Task to carry out: Read the court judgment extract on the disputed gift deeds and state the date of the partition deed under which, it was contended, the joint family properties were partitioned.

Extract to read:
━━━━━━━━━━

14. Nextly, it was contended that the members of the joint family partitioned the joint family properties under partition deed dated 03.03.1994 and

therefore, late Venkateshwarlu has no right to alienate the plaint schedule property in favour of the plaintiff under gift deed. According to the

defendants, they are in fact, in possession and enjoyment of the plaint schedule property and thus the plaintiff is not entitled for the relief of

permanent injunction.

15. In the Second Appeal No. 580 of 1998, the following substantial questions of law have been formulated for consideration:

1) Whether late Venkateshwarlu got item No. 1 of the plaint schedule property as heir to late Tulsamma, can it be said to be the joint family

property of late Venkateshwarlu and his sons?

2) Whether Ramanaiah got item No. 2 of the plaint schedule properties as heir to his daughter Rangamma and when late Venkateshwarlu inherited

it as heir to his father, can it be said to be the joint family property of late Venkateshwarlu and his sons.

3) Whether the appellate Court is justified in holding that the properties gifted to Tulsamma under Ex. B.1 and the property purchased by

Rangamma under Ex. B.2 reverted back to the joint family of the defendants.

4) When the first plaintiff, being the wife, is entitled to be maintained by the joint family and when the 2nd plaintiff, being daughter, is entitled to be

provided with some land towards ''pasupukumkuma'', can the gift of the suit lands by the father-manager of the joint family assuming that there was

no partition by the date of Exs. A1 and A2 conveying life estate to first plaintiff and vested remainder to second plaintiff be said to be invalid?

5) Whether the findings of the first appellate Court are vitiated by non-application of mind to and non-consideration of the crucial aspects of the

case are liable to be interfered with on the ground that they are perverse and not based on evidence.

16. The learned first appellate Court referring to Ex. A.1 and A2-gift deeds dated 22.02.1994 executed in favour of the plaintiffs 1 and 2

respectively held that the evidence of PWs.2 to 4, who are the attestors and scribe of Exs. A.1 and A.2, the plaintiffs could be able to establish

that late Venkateshwarlu executed the said gift deeds in their favour. Even the defendants are not denying the execution of the said gift deeds by

the said Venkateshwarlu, they only contend that gift deeds executed by late Venkateshwarlu are not valid, he has no power or authority to execute

the said gift deeds without the consent of the other coparceners of the joint family i.e. the first defendant and his brother late Nageshwar Rao. Ex.

━━━━━━━━━━

Supplied records:

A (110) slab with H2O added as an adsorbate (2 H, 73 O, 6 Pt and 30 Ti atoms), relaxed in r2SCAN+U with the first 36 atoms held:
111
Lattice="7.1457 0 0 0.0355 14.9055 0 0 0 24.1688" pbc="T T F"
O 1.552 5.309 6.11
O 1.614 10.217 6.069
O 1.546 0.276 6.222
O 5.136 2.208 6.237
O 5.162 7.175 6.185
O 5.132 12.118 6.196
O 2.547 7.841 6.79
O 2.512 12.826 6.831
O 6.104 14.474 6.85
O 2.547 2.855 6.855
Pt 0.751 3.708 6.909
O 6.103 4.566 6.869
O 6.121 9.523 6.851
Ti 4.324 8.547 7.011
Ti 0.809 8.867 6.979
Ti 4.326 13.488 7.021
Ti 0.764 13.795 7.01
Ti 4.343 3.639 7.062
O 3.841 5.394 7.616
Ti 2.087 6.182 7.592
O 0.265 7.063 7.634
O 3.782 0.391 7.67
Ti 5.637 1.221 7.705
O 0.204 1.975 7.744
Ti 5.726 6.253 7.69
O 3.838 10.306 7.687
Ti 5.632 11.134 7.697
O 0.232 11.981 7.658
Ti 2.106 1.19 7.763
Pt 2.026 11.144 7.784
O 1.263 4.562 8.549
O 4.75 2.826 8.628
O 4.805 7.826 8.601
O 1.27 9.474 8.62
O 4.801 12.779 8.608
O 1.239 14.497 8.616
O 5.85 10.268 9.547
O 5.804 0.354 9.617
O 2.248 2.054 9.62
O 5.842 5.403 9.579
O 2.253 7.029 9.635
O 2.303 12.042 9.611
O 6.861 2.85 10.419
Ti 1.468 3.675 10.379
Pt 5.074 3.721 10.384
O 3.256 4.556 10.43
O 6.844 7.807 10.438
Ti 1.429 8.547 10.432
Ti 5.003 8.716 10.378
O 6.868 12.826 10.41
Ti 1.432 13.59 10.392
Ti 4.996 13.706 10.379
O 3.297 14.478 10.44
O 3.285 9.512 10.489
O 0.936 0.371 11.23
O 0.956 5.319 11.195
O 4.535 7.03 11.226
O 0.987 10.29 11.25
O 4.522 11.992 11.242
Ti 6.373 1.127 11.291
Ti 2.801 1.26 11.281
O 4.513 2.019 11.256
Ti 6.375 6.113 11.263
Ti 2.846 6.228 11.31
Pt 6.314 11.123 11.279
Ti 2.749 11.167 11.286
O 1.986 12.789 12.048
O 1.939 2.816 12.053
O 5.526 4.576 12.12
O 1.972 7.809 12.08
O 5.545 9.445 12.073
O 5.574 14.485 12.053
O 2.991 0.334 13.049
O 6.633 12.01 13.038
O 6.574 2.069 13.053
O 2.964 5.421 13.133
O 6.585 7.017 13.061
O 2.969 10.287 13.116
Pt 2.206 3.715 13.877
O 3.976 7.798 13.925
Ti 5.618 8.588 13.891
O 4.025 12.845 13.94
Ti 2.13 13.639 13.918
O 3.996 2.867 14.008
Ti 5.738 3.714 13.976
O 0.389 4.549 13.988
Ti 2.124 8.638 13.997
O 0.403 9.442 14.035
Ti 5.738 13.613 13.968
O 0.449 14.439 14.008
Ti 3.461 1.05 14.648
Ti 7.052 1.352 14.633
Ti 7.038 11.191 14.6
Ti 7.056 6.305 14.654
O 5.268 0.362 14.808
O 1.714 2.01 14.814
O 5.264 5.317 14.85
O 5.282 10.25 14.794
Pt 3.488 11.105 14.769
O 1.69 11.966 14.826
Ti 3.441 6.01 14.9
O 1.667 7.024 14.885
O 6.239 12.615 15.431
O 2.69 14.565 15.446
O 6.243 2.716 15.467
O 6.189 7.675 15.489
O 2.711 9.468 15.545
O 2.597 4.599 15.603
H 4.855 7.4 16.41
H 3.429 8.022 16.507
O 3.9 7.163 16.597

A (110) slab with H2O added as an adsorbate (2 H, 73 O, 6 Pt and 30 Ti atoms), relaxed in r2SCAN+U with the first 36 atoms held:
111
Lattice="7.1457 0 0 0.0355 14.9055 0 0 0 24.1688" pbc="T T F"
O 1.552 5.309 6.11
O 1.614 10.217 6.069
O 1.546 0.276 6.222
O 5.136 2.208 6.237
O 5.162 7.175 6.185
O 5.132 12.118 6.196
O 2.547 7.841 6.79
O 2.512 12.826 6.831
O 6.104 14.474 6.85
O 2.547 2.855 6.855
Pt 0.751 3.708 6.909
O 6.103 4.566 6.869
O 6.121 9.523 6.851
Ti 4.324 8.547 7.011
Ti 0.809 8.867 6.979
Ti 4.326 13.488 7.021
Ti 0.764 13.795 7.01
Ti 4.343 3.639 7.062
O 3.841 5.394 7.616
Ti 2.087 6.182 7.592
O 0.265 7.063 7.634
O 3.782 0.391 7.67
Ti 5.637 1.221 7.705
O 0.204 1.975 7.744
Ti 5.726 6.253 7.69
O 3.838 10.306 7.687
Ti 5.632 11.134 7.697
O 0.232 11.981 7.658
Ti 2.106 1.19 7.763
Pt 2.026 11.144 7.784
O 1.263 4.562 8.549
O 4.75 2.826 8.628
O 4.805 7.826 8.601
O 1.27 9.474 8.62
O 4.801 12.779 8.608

━━━━━━━━━━

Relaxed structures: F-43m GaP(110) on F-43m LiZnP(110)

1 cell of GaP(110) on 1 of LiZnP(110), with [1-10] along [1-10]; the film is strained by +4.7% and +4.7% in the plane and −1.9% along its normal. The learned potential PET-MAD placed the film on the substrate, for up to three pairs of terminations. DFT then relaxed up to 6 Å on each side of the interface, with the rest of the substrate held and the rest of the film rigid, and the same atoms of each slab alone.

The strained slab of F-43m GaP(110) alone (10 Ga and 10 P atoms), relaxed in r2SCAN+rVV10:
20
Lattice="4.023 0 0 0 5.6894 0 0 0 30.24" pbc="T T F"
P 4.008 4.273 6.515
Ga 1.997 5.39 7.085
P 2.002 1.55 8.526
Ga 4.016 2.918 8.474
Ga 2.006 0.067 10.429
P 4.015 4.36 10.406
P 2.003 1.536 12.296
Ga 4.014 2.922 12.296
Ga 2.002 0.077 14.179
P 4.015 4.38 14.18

━━━━━━━━━━

Output of the exercise: 03.03.1994